This article was originally published on Fool.com. All figures quoted in US dollars unless otherwise stated.
After a choppy start to the week, Thursday was a difficult day for the stock market. Once again, though, after seeing extremely large declines to start the day, markets rebounded to cut their losses by the end of the session. Declines for the Dow Jones Industrial Average (DJINDICES: ^DJI), S&P 500 (SNPINDEX: ^GSPC), and Nasdaq Composite (NASDAQINDEX: ^IXIC) were all less than 1% by the close.
Index | Percentage Change | Point Change |
---|---|---|
Dow | (0.75%) | (260) |
S&P 500 | (0.86%) | (36) |
Nasdaq Composite | (0.72%) | (105 |
Shares of Tesla (NASDAQ: TSLA) were up a bit more than 1% on Thursday, as investors seemed generally pleased with the fact that the electric-auto manufacturer delivered roughly 33,000 vehicles from its production facilities in China during June and came out with a cheaper version of its Model Y SUV for Chinese consumers. Yet what's getting more attention than you might expect is that the stock appears ready to go through what's called a "death cross" — with plenty of ominous overtones.
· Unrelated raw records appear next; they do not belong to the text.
Relaxed structures: Ta5Sb4

Films of Ta5Sb4 with (001) faces were cut to different thicknesses. Each has the bulk's composition, and bare surfaces. The in-plane lattice was held at the bulk's, and all atoms relaxed.

The (001) surface of Ta5Sb4 (I4/m), 3.5 Å film, relaxed in r2SCAN:
18
Lattice="10.3089 0 0 0 10.3089 0 0 0 14.7612" pbc="T T F"
Sb 6.187 2.117 5.946
Sb 2.117 4.122 5.946
Ta 5.154 5.154 5.879
Sb 8.192 6.187 5.946
Sb 4.122 8.192 5.946
Ta 8.45 0.918 7.27
Ta 0.918 1.859 7.27
Ta 9.391 8.45 7.27
Ta 1.859 9.391 7.27
Ta 4.237 3.296 7.491
Ta 7.013 4.237 7.491
Ta 3.296 6.072 7.491
Ta 6.072 7.013 7.491
Sb 3.037 1.032 8.815
Sb 9.277 3.037 8.815
Sb 1.032 7.272 8.815
Sb 7.272 9.277 8.815
Ta 0 0 8.883

The (001) surface of Ta5Sb4 (I4/m), 3.5 Å film, relaxed in PBEsol:
18
Lattice="10.2277 0 0 0 10.2277 0 0 0 14.7612" pbc="T T F"
Ta 5.114 5.114 5.923
Sb 6.053 2.041 6.042
Sb 2.041 4.174 6.042
Sb 8.187 6.053 6.042
Sb 4.174 8.187 6.042
Ta 8.415 0.958 7.208
Ta 0.958 1.813 7.208
Ta 9.269 8.415 7.208
Ta 1.813 9.269 7.208
Ta 4.156 3.301 7.554
Ta 6.927 4.156 7.554
Ta 3.301 6.072 7.554
Ta 6.072 6.927 7.554
Sb 3.073 0.94 8.719
Sb 9.288 3.073 8.719
Sb 0.94 7.155 8.719
Sb 7.155 9.288 8.719
Ta 0 0 8.838

The (001) surface of Ta5Sb4 (I4/m), 5.3 Å film, relaxed in r2SCAN:
27
Lattice="10.3089 0 0 0 10.3089 0 0 0 16.5224" pbc="T T F"
Sb 5.911 2.478 6.114
Sb 2.478 4.398 6.114
Sb 7.831 5.911 6.114
Sb 4.398 7.831 6.114
Ta 5.154 5.154 6.683
Ta 8.355 1.448 6.947
Ta 1.448 1.954 6.947
Ta 8.861 8.355 6.947
Ta 1.954 8.861 6.947
Ta 0 0 8.261
Sb 3.517 0.436 8.261
Ta 3.829 3.195 8.261
Sb 9.873 3.517 8.261
Ta 7.114 3.829 8.261
Ta 3.195 6.48 8.261
Sb 0.436 6.792 8.261
Ta 6.48 7.114 8.261
Sb 6.792 9.873 8.261
Ta 8.355 1.448 9.576
Ta 1.448 1.954 9.576
Ta 8.861 8.355 9.576
Ta 1.954 8.861 9.576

Below, we'll look more closely at what a death cross is and why even those investors who typically don't pay any attention to technical analysis of the stock market should pay attention.
The basics of the death cross
Technical analysts pay close attention to the price behavior of stocks, and one common metric involves moving averages of past prices. By taking closing prices over a certain number of days, volatility gets smoothed out, giving a better sense of the general direction in which a stock is moving.
To determine relatively long-term trends of stocks, technical analysis often turns to the 200-day moving average of closing stock prices. For traders interested in short-term swings, the 50-day moving average is a popular gauge.
Some investors using technical analysis pay close attention when these two moving averages cross each other. When the 50-day moving average moves above the 200-day, then a so-called "golden cross" occurs, which many see as having bullish implications. When the 50-day moves below the 200-day, however, the result is a death cross, and that's often seen as bearish.
Barring a quick jump of roughly $100 per share for the stock, Tesla is about to undergo a death cross for the first time in a couple years. That has some technical analysts nervous about the stock's future prospects.
Should you really care?
If you're wondering what all this has to do with Tesla's actual EV business, the answer is absolutely nothing. For investors who focus solely on company fundamentals when deciding whether to make an investment, chart patterns have very little impact on long-term stock performance.
However, it can be useful for investors to be aware of technical-analysis issues, even if they don't really believe in them. Enough investors do follow technical analysis, so in some cases, it becomes a self-fulfilling prophecy in the short run.
If you're looking to make a new investment in Tesla — or you're thinking about trimming a position you already have — then knowing that investors are more likely than not to react negatively when the death cross occurs can be helpful. If you're looking to sell, you might choose to do so sooner rather than later. If you're looking to buy, waiting for a death-cross-related downturn could allow you to purchase more shares with the same amount of money.
Most importantly, just knowing what other investors are looking at can help you understand — and likely dismiss — any short-term volatility the future might bring. For those who see Tesla as a fundamentally strong business with huge growth opportunities, any downturn could be an opportunity to invest more in the EV giant.